• [Work to be completed] Decide whether each of these statements agrees with the collection of short jokes, answering yes or no and quoting the exact words that settle it: 1. The number of remote controls for the tv is 12. 2. The burger's price is $16.99. 3. The child who asks about Spider-Man is eight years old.

[Extracted text — start]

FRIEND: Let me be Olaf or Elsa
ME: Ok but never threaten me in an Italian accent again
“Alas, I am surrounded. You must fight on, gentlemen, I fear that it is too late for me. Now come and get me you savages, we shall travel to Hell together!”
One million people have DM’d me asking me to stop lying about the number of people who DM me.
Lockdown upside: I have learned how to operate the 17 remote controls for the tv.
Listen, it took 5 Guys to make that burger. That’s why it’s $16.99.
It’s weird how obituaries state that someone was “survived” by, say, a son and daughter, as if the deceased hadn’t quite got round to murdering them.
My friend says her Dr told her she’s underweight but I stopped listening because I cannot relate at all.
People love to watch science fiction, get mad about a single detail, then spend the rest of their lives demanding to speak to the manager of space
Her: I always knew I was going to be a mummy. I feel like I’ve been preparing for this my whole life. Is that the same for you?
Me: Well, I gained the baby weight preemptively if that counts?
I like to add winky faces to non sexual sentences.
“I put the rest of the water in the fridge ;)”
my roommate is freaked out.
Just heard local reports of a stalker, which is funny because I watch everyone through their windows and none of them look suspicious
Wait – my gym moved?
In 1997?
i’m a 10 but in the psych ward i’m a 13.
Please don’t tell my kids they haven’t got a pet chameleon.
Female body types:
Pear
Apple
Hourglass
Stick
Platypus bill
Wormhole
Googly eye
Knives
Abyss
My cat just knocked over my coffee mug and looked at me like it was my fault. How dare I put it on the edge of the table?
Here I was walking around having a good day when suddenly my 10yo asks ‘isn’t it weird that out of all the multiverses we live in the one where Spider-Man is a fictional character?’
you’re upset I bought a waterbed aren’t you
“yes take it back”

[Extracted text — finish]
[Source data — start]

6.276, -5.919], [6.264, 2.084, -5.914], [2.088, 6.284, -5.891], [2.088, 2.08, -5.891], [8.351, 6.264, -4.326], [0.0, 2.088, -4.326], [4.176, 6.264, -4.326], [4.176, 2.088, -4.326], [0.0, 0.0, -2.748], [0.0, 4.176, -2.748], [4.176, 0.0, -2.748], [4.176, 4.176, -2.748], [6.264, 8.351, -1.374], [6.264, 4.176, -1.374], [2.088, 0.0, -1.374], [2.088, 4.176, -1.374], [6.264, 6.264, 0.0], [6.264, 2.088, 0.0], [2.088, 6.264, 0.0], [2.088, 2.088, 0.0], [8.351, 6.264, 1.579], [0.0, 2.088, 1.579], [4.176, 6.264, 1.579], [4.176, 2.088, 1.579], [0.0, 0.0, 3.158], [0.0, 4.176, 3.158], [4.176, 0.0, 3.158], [4.176, 4.176, 3.158], [6.264, 8.351, 4.531], [6.264, 4.176, 4.531], [2.088, 0.0, 4.531], [2.088, 4.176, 4.531], [6.264, 6.258, 5.866], [6.259, 2.102, 5.948], [2.09, 6.271, 5.868], [2.09, 2.074, 5.947], [4.179, 6.254, 7.439], [8.352, 6.26, 7.438], [-0.001, 2.092, 7.588], [4.173, 2.083, 7.593], [4.353, 8.246, 9.113], [8.178, 8.257, 9.112], [0.177, 4.273, 9.127], [4.026, 4.266, 9.131], [6.274, 7.728, 10.861], [2.096, 7.462, 10.861], [2.099, 4.83, 10.871], [6.272, 5.101, 10.88], [6.272, 1.864, 11.302], [2.096, 2.347, 11.285], [4.001, 0.677, 11.761], [0.192, 0.676, 11.766], [8.181, 3.536, 11.771], [4.363, 3.538, 11.773], [0.01, 6.283, 11.863], [4.184, 6.287, 11.864], [6.272, 7.748, 13.617], [2.097, 7.661, 13.646], [2.096, 4.883, 13.639], [6.272, 4.962, 13.66], [2.097, 2.099, 13.862], [6.273, 2.155, 13.874], [4.175, 0.73, 14.329], [0.006, 6.342, 14.324], [4.185, 6.341, 14.323], [0.016, 0.73, 14.33], [-0.001, 3.58, 14.316], [4.193, 3.58, 14.317], [6.269, 0.704, 15.877], [2.094, 0.689, 15.896], [6.27, 3.591, 15.882], [2.094, 3.582, 15.854],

[Source data — finish]

• [Your response]
1. No: "the 17 remote controls for the tv"
2. Yes: "That’s why it’s $16.99."
3. No: "my 10yo asks"